But this is where my problems began. I didn't want to continue buying tons of books because I don't have the space for them yet. I need a house with a dedicated library or something. So until then, I've decided to use the local library. Of course, they are missing books in the series. They always do. I hate reading novels out of order, because the story line gets really jumbled. so I had to pause the Ephemera series and find something else. And the all-knowing Google has helped. I've found Gena Showalter and her Lords of the Underworld series. Immortal warriors, cursed to carry demons from Pandora's box. Plagued to fight internal battles, along with Hunters that want to kill them. And intermixed are beautiful love stories, overcoming all obstacles. I'm addicted.

But I knew that the Lords of the Underworld series would eventually end - and someone else was reading the same series I am, so we are switching out copies at the library in an effort to read them in order. While I'm waiting, I looked for another author. I found www.fictionvixen.com, which had a post about authors like Anne Bishop. That introduced me to the Tairen Soul series by C.L. Wilson. It's about a King finding his soul mate in a peasant girl, and their fight to save the world. I'm in love, and I haven't finished the first chapter. Thankfully the library had the entire series, so I checked them all out.
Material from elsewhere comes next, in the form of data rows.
Relaxed structures from a DFT study of interstitial Mo at the 1/2⟨111⟩ edge dislocation in Mo (Im-3m)

They can include metastable forms and reference structures, such as a clean host or a free molecule. Learned potentials proposed many of the starting structures, and made any amorphous part.

The defect in the perfect supercell (Mo217), relaxed in PBEsol with the first 40 atoms held:
217
Lattice="21.6841 0 0 10.8421 19.9182 3.8332 0 0 7.6665" pbc="T T T"
Mo 13.553 0 0
Mo 14.456 0 2.556
Mo 14.456 8.853 2.556
Mo 11.746 13.279 2.556
Mo 14.456 13.279 2.556
Mo 17.167 13.279 2.556
Mo 13.553 11.066 3.833
Mo 16.263 11.066 3.833
Mo 21.684 15.492 3.833
Mo 24.395 15.492 3.833
Mo 27.105 15.492 3.833
Mo 29.816 15.492 3.833
Mo 15.36 0 5.111
Mo 15.36 8.853 5.111
Mo 9.939 13.279 5.111
Mo 12.649 13.279 5.111
Mo 15.36 13.279 5.111
Mo 18.07 13.279 5.111
Mo 23.491 17.705 5.111
Mo 26.202 17.705 5.111
Mo 14.456 2.213 6.389
Mo 14.456 6.639 6.389
Mo 14.456 11.066 6.389
Mo 22.588 15.492 6.389
Mo 25.298 15.492 6.389
Mo 28.009 15.492 6.389
Mo 13.553 8.853 7.667
Mo 10.842 13.279 7.667
Mo 13.553 13.279 7.667
Mo 16.263 13.279 7.667
Mo 18.974 13.279 7.667
Mo 24.395 17.705 7.667
Mo 27.105 17.705 7.667
Mo 12.649 11.066 8.944
Mo 15.36 11.066 8.944
Mo 20.781 15.492 8.944
Mo 23.491 15.492 8.944
Mo 26.202 15.492 8.944
Mo 28.912 15.492 8.944
Mo 25.298 17.705 10.222
Mo 1.734 2.13 1.215
Mo 20.726 2.183 1.241
Mo 4.537 2.157 1.337
Mo 7.29 2.166 1.318
Mo 9.972 2.198 1.29
Mo 12.661 2.208 1.28
Mo 15.355 2.208 1.275
Mo 18.043 2.2 1.266
Mo 12.66 6.646 1.28
Mo 4.538 6.696 1.347
Mo 7.289 6.69 1.318
Mo 9.971 6.655 1.29
Mo 2.943 4.435 1.665
Mo 17.134 4.426 2.545
Mo 19.774 4.427 2.538
Mo 22.293 4.424 2.527
Mo 17.154 8.862 2.55
Mo 19.854 8.877 2.535
Mo 22.564 8.886 2.533
Mo 6.62 4.428 2.584
Mo 9.139 4.426 2.574
Mo 11.778 4.427 2.566
Mo 14.456 4.426 2.556
Mo 6.349 8.888 2.575
Mo 9.059 8.876 2.577
Mo 11.758 8.862 2.562
Mo 25.299 8.878 2.555
Mo 9.037 13.283 2.56
Mo 28.01 13.287 2.559
Mo 4.285 4.417 3.447
Mo 2.69 2.157 3.765
Mo 10.869 2.2 3.846
Mo 13.558 2.208 3.836
Mo 16.252 2.207 3.831
Mo 18.941 2.198 3.822
Mo 21.623 2.163 3.793
Mo 13.558 6.645 3.837
Mo 16.251 6.645 3.831
Mo 10.869 6.653 3.845
Mo 18.94 6.655 3.821
Mo 21.622 6.687 3.793
Mo 24.376 6.696 3.774
Mo 8.142 11.082 3.841
Mo 10.851 11.073 3.841
Mo 18.965 11.075 3.827
Mo 21.675 11.084 3.825
Mo 24.394 11.078 3.829
Mo 27.111 11.08 3.839
Mo 10.84 15.485 3.83
Mo 13.553 15.484 3.832
Mo 16.266 15.485 3.836
Mo 18.977 15.488 3.839
Mo 21.698 19.907 3.841
Mo 5.498 2.123 3.899
Mo 8.187 2.183 3.871
Mo 5.495 6.723 3.896
Mo 8.186 6.669 3.87
Mo 16.282 19.882 3.866
Mo 18.991 19.897 3.853
Mo 23.419 4.425 4.803
Mo 9.965 4.426 5.125
Mo 12.661 4.426 5.119
Mo 15.353 4.426 5.107
Mo 18.042 4.426 5.105
Mo 20.711 4.426 5.098
Mo 7.253 8.88 5.139
Mo 9.957 8.87 5.125
Mo 12.658 8.86 5.116
Mo 18.057 8.864 5.103
Mo 20.763 8.874 5.091
Mo 23.472 8.889 5.078
Mo 26.212 8.897 5.127
Mo 7.23 13.286 5.115
Mo 20.778 13.283 5.106
Mo 23.488 13.287 5.109
Mo 26.201 13.287 5.113
Mo 9.929 17.689 5.103
Mo 12.644 17.691 5.105
Mo 15.361 17.693 5.116
Mo 18.079 17.687 5.12
Mo 20.789 17.696 5.117
Mo 28.903 17.698 5.104
Mo 7.284 4.426 5.17
Mo 4.688 4.428 5.707
Mo 22.551 2.18 6.32
Mo 22.549 6.671 6.322
Mo 3.614 2.067 6.387
Mo 9.061 2.198 6.414
Mo 11.759 2.208 6.395
Mo 17.154 2.207 6.383
Mo 19.853 2.199 6.364
Mo 11.759 6.646 6.395
Mo 17.153 6.645 6.383
Mo 9.06 6.654 6.414
Mo 19.852 6.655 6.364
Mo 25.298 6.786 6.391
Mo 6.333 11.082 6.397
Mo 9.044 11.077 6.397
Mo 11.753 11.073 6.394
Mo 17.16 11.073 6.385
Mo 19.867 11.079 6.379
Mo 22.582 11.082 6.382
Mo 25.298 11.086 6.388
Mo 9.033 15.488 6.385
Mo 11.745 15.484 6.386
Mo 14.457 15.483 6.389
Mo 17.168 15.486 6.392
Mo 19.881 15.488 6.395
Mo 11.721 19.883 6.369
Mo 14.455 19.893 6.389
Mo 17.19 19.885 6.412
Mo 19.901 19.894 6.41
Mo 22.6 19.909 6.395
Mo 27.997 19.909 6.383
Mo 30.695 19.895 6.368
Mo 6.364 2.182 6.456
Mo 6.361 6.673 6.458
Mo 2.54 4.425 7.072
Mo 21.628 4.427 7.608
Mo 21.66 8.88 7.634
Mo 24.389 8.898 7.649
Mo 8.201 4.427 7.68
Mo 10.87 4.427 7.672
Mo 13.56 4.426 7.671
Mo 16.252 4.426 7.659
Mo 18.948 4.426 7.652
Mo 5.441 8.889 7.691
Mo 8.152 8.874 7.686
Mo 10.855 8.864 7.674
Mo 16.254 8.859 7.662
Mo 18.956 8.87 7.652
Mo 8.135 13.283 7.671
Mo 21.683 13.285 7.663
Mo 24.395 13.287 7.664
Mo 27.108 13.288 7.669
Mo 10.832 17.686 7.659
Mo 13.551 17.691 7.663
Mo 16.268 17.692 7.673
Mo 18.983 17.689 7.676
Mo 21.693 17.698 7.674
Mo 29.806 17.697 7.661
Mo 5.493 4.428 7.974
Mo 15.355 6.644 8.942
Mo 18.044 6.653 8.932
Mo 20.725 6.669 8.907
Mo 23.415 6.729 8.879
Mo 9.948 11.075 8.95
Mo 18.061 11.073 8.937
Mo 20.772 11.081 8.935
Mo 23.486 11.079 8.938
Mo 26.204 11.08 8.948
Mo 9.936 15.488 8.939
Mo 12.647 15.483 8.942
Mo 15.36 15.484 8.947
Mo 18.072 15.486 8.947
Mo 12.629 19.882 8.92
Mo 23.5 19.912 8.949
Mo 28.899 19.907 8.937
Mo 31.603 19.897 8.925
Mo 7.238 11.085 8.952
Mo 15.365 19.873 8.962
Mo 18.095 19.891 8.977
Mo 20.798 19.901 8.959
Mo 19.874 13.283 10.216
Mo 22.587 13.285 10.219
Mo 25.297 13.288 10.222
Mo 11.738 17.689 10.214
Mo 14.456 17.685 10.223
Mo 17.172 17.689 10.229
Mo 19.887 17.692 10.232
Mo 22.594 17.698 10.226
Mo 28.001 17.698 10.217
Mo 30.71 17.694 10.213
Mo 13.543 19.874 11.484
Mo 27.097 19.911 11.495
Mo 29.798 19.901 11.486
Mo 32.501 19.891 11.472

The defect in the perfect supercell (Mo217), relaxed in PBEsol with the first 36 atoms held:
217
Lattice="21.6841 0 0 10.8421 19.9182 3.8332 0 0 7.6665" pbc="T T T"
Mo 13.553 0 0
Mo 12.649 2.213 1.278
Mo 12.649 6.639 1.278
Mo 9.035 13.279 2.556
Mo 11.746 13.279 2.556
Mo 14.456 13.279 2.556
Mo 17.167 13.279 2.556
Mo 10.842 11.066 3.833
Mo 13.553 11.066 3.833
Mo 21.684 15.492 3.833
Mo 24.395 15.492 3.833
Mo 27.105 15.492 3.833
Mo 12.649 0 5.111
Mo 12.649 8.853 5.111
Mo 9.939 13.279 5.111
Mo 12.649 13.279 5.111
Mo 15.36 13.279 5.111
Mo 23.491 17.705 5.111
Mo 11.746 11.066 6.389
Mo 14.456 11.066 6.389
Mo 19.877 15.492 6.389
Mo 22.588 15.492 6.389
Mo 25.298 15.492 6.389
Mo 28.009 15.492 6.389
Mo 13.553 8.853 7.667
Mo 10.842 13.279 7.667
Mo 13.553 13.279 7.667
Mo 16.263 13.279 7.667
Mo 21.684 17.705 7.667
Mo 24.395 17.705 7.667
Mo 12.649 11.066 8.944
Mo 20.781 15.492 8.944
Mo 23.491 15.492 8.944
Mo 26.202 15.492 8.944
Mo 22.588 17.705 10.222
Mo 25.298 17.705 10.222
Mo 20.745 2.18 1.209
Mo 1.808 2.067 1.276
Mo 4.558 2.181 1.345
Mo 7.255 2.198 1.303
Mo 9.954 2.207 1.285
Mo 15.347 2.207 1.272
Mo 18.046 2.199 1.253
Mo 9.953 6.647 1.284
Mo 4.555 6.673 1.348
Mo 7.254 6.654 1.303
Mo 22.419 4.425 1.962
Mo 14.445 4.426 2.548
Mo 17.141 4.426 2.541
Mo 19.822 4.427 2.497
Mo 17.15 8.87 2.541
Mo 19.853 8.88 2.523
Mo 22.583 8.897 2.538
Mo 6.396 4.427 2.569
Mo 9.064 4.427 2.562
Mo 11.753 4.426 2.56
Mo 6.346 8.874 2.575
Mo 9.049 8.865 2.564
Mo 11.751 8.86 2.557
Mo 14.448 8.859 2.551
Mo 25.319 8.889 2.581
Mo 25.301 13.288 2.558
Mo 28.012 13.284 2.561
Mo 3.688 4.428 2.864
Mo 21.612 2.13 3.771
Mo 8.166 2.197 3.846
Mo 10.855 2.207 3.836
Mo 13.548 2.207 3.83
Mo 16.237 2.2 3.822
Mo 18.92 2.184 3.797
Mo 10.854 6.646 3.836
Mo 13.548 6.645 3.83
Mo 8.165 6.655 3.845
Mo 16.237 6.653 3.821
Mo 18.919 6.669 3.796
Mo 21.608 6.729 3.768
Mo 8.142 11.075 3.839
Mo 16.254 11.073 3.826
Mo 18.965 11.081 3.825
Mo 21.68 11.078 3.827
Mo 24.397 11.08 3.837
Mo 27.116 11.085 3.842
Mo 10.84 15.484 3.831
Mo 13.553 15.484 3.836
Mo 16.266 15.486 3.837
Mo 18.977 15.488 3.834
Mo 29.813 15.488 3.829
Mo 18.992 19.9 3.848
Mo 21.694 19.912 3.838
Mo 2.731 2.158 3.893
Mo 5.484 2.166 3.874
Mo 5.484 6.69 3.874
Mo 24.416 6.696 3.902
Mo 13.559 19.874 3.851
Mo 16.288 19.891 3.866
Mo 22.821 4.436 4.222
Mo 4.814 4.429 5.14
Mo 7.333 4.426 5.13
Mo 9.972 4.427 5.122
Mo 12.65 4.426 5.111
Mo 15.328 4.426 5.101
Mo 17.967 4.427 5.093
Mo 20.486 4.424 5.083
Mo 7.253 8.876 5.133
Mo 9.951 8.863 5.117
Mo 15.348 8.862 5.105
Mo 18.047 8.877 5.09
Mo 20.758 8.886 5.088
Mo 23.493 8.877 5.111
Mo 26.228 8.888 5.131
Mo 7.231 13.283 5.116
Mo 18.067 13.282 5.106
Mo 20.781 13.284 5.109
Mo 23.491 13.288 5.111
Mo 26.203 13.287 5.115
Mo 9.931 17.689 5.103
Mo 12.65 17.685 5.112
Mo 15.366 17.689 5.119
Mo 18.081 17.692 5.121
Mo 20.787 17.697 5.115
Mo 26.194 17.697 5.106
Mo 28.903 17.694 5.103
Mo 2.479 4.417 6.003
Mo 19.817 2.163 6.349
Mo 22.568 2.157 6.321
Mo 19.816 6.687 6.349
Mo 22.569 6.696 6.33
Mo 6.381 2.183 6.426
Mo 9.063 2.2 6.402
Mo 11.751 2.208 6.392
Mo 14.445 2.207 6.386
Mo 17.134 2.198 6.377
Mo 11.752 6.645 6.392
Mo 14.445 6.645 6.386
Mo 6.38 6.67 6.426
Mo 9.063 6.653 6.401
Mo 17.134 6.655 6.377
Mo 6.336 11.083 6.398
Mo 9.044 11.074 6.397
Mo 17.158 11.074 6.383
Mo 19.869 11.084 6.38
Mo 22.587 11.078 6.385
Mo 25.305 11.08 6.395
Mo 9.034 15.486 6.385
Mo 11.747 15.485 6.388
Mo 14.46 15.484 6.391
Mo 17.17 15.487 6.395
Mo 11.737 19.874 6.373
Mo 14.476 19.882 6.422
Mo 17.185 19.897 6.409
Mo 19.892 19.906 6.397
Mo 22.592 19.912 6.389
Mo 25.291 19.911 6.384
Mo 27.991 19.901 6.375
Mo 30.695 19.892 6.361
Mo 3.692 2.123 6.455
Mo 3.689 6.723 6.452
Mo 21.613 4.425 7.36
Mo 18.956 8.874 7.647
Mo 21.666 8.889 7.634
Mo 5.479 4.426 7.726
Mo 8.159 4.426 7.681
Mo 10.854 4.426 7.675
Mo 13.546 4.426 7.663
Mo 16.236 4.426 7.661
Mo 18.905 4.426 7.654
Mo 5.447 8.88 7.695
Mo 8.151 8.87 7.681
Mo 10.851 8.86 7.672
Mo 16.25 8.864 7.659
Mo 24.406 8.897 7.683
Mo 8.135 13.284 7.67
Mo 18.971 13.283 7.661
Mo 21.681 13.286 7.665
Mo 24.395 13.287 7.668
Mo 27.108 13.287 7.671
Mo 10.837 17.692 7.661
Mo 13.555 17.693 7.672
Mo 16.273 17.686 7.676
Mo 18.983 17.696 7.673
Mo 27.097 17.698 7.659
Mo 29.806 17.69 7.659
Mo 2.883 4.428 8.262
Mo 15.346 6.645 8.938
Mo 18.045 6.655 8.92
Mo 20.743 6.671 8.878
Mo 23.492 6.785 8.946
Mo 9.947 11.074 8.949
Mo 15.354 11.073 8.94
Mo 18.061 11.078 8.935
Mo 20.776 11.082 8.937
Mo 23.492 11.086 8.944
Mo 9.939 15.485 8.942
Mo 12.65 15.483 8.945
Mo 15.361 15.486 8.948
Mo 28.91 15.489 8.941
Mo 12.649 19.894 8.945
Mo 26.19 19.909 8.938
Mo 28.888 19.896 8.923
Mo 31.599 19.884 8.925
Mo 7.238 11.078 8.953
Mo 26.211 11.082 8.953
Mo 18.074 15.487 8.951
Mo 15.384 19.885 8.968
Mo 18.094 19.893 8.966
Mo 20.794 19.909 8.95
Mo 19.876 13.284 10.219
Mo 22.588 13.287 10.22
Mo 11.745 17.691 10.219
Mo 14.462 17.692 10.229
Mo 17.177 17.689 10.232
Mo 19.887 17.697 10.23
Mo 27.999 17.697 10.217
Mo 30.71 17.687 10.214
Mo 10.823 19.882 11.475
Mo 27.093 19.907 11.492
Mo 29.796 19.897 11.481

I took my mom with me to the library one day, and she questioned my reading choices. "Since when do you read romance novels?" hahahah I thought it was funny, because I think the 'Romance' classification is a little off. That category makes me think of trashy books like 50 Shades of Grey, which I have no interest in reading. But then again, the love stories in these books are beautiful, and what woman wouldn't want to read them? I've always loved books because I have a vivid imagination. I can play the book as a movie in my head. I can feel the love, happiness, pain, despair, excitement when I'm reading. And as long as I can continue to find books, I'll keep reading them. And I'll ignore the classifications.

It's taking every ounce of willpower not to buy all of these books off eBay or find them on clearance at Half Price Books. So I'll continue with the library books for as long as I can. And FictionVixen will be one of my new favorite sites to look for more authors.

Wednesday, August 28, 2013

Goal 1 complete. Onto Goal 2.

I've mastered the first step back to healthy. My morning smoothies are really easy to make, and I'm getting a lot of nutrients that I previously was going without. My next goal is to start drinking lots of water again. I went off soda and coffee completely a few years ago, and although I have the occasional soda and lots of coffee, I still choose water most often. With the coffee - I'm not putting any sugar in it, just half and half. I'm pretty happy with myself for that. But I need to start drinking a lot more water than I used to. The latest recommendations are 1/2 of your body weight in ounces. For me that's twice the previous recommendation of 8 glasses of 8oz water - 64oz. I need to drink around 120oz. I have a 32oz cup sitting on my desk, so I need to drink at least two glasses full while I'm at work. That'll get me through half of my goal. Then I just need two big glasses at home, too. I can do that. For now, until I can come up with something cuter, I'll be putting rubber bands on my drinking glass, and remove one for every full glass I drink. I might get bored and color them, too. I'll make ice cubes tonight out of ginger and lemon so I can have different flavors and added benefits.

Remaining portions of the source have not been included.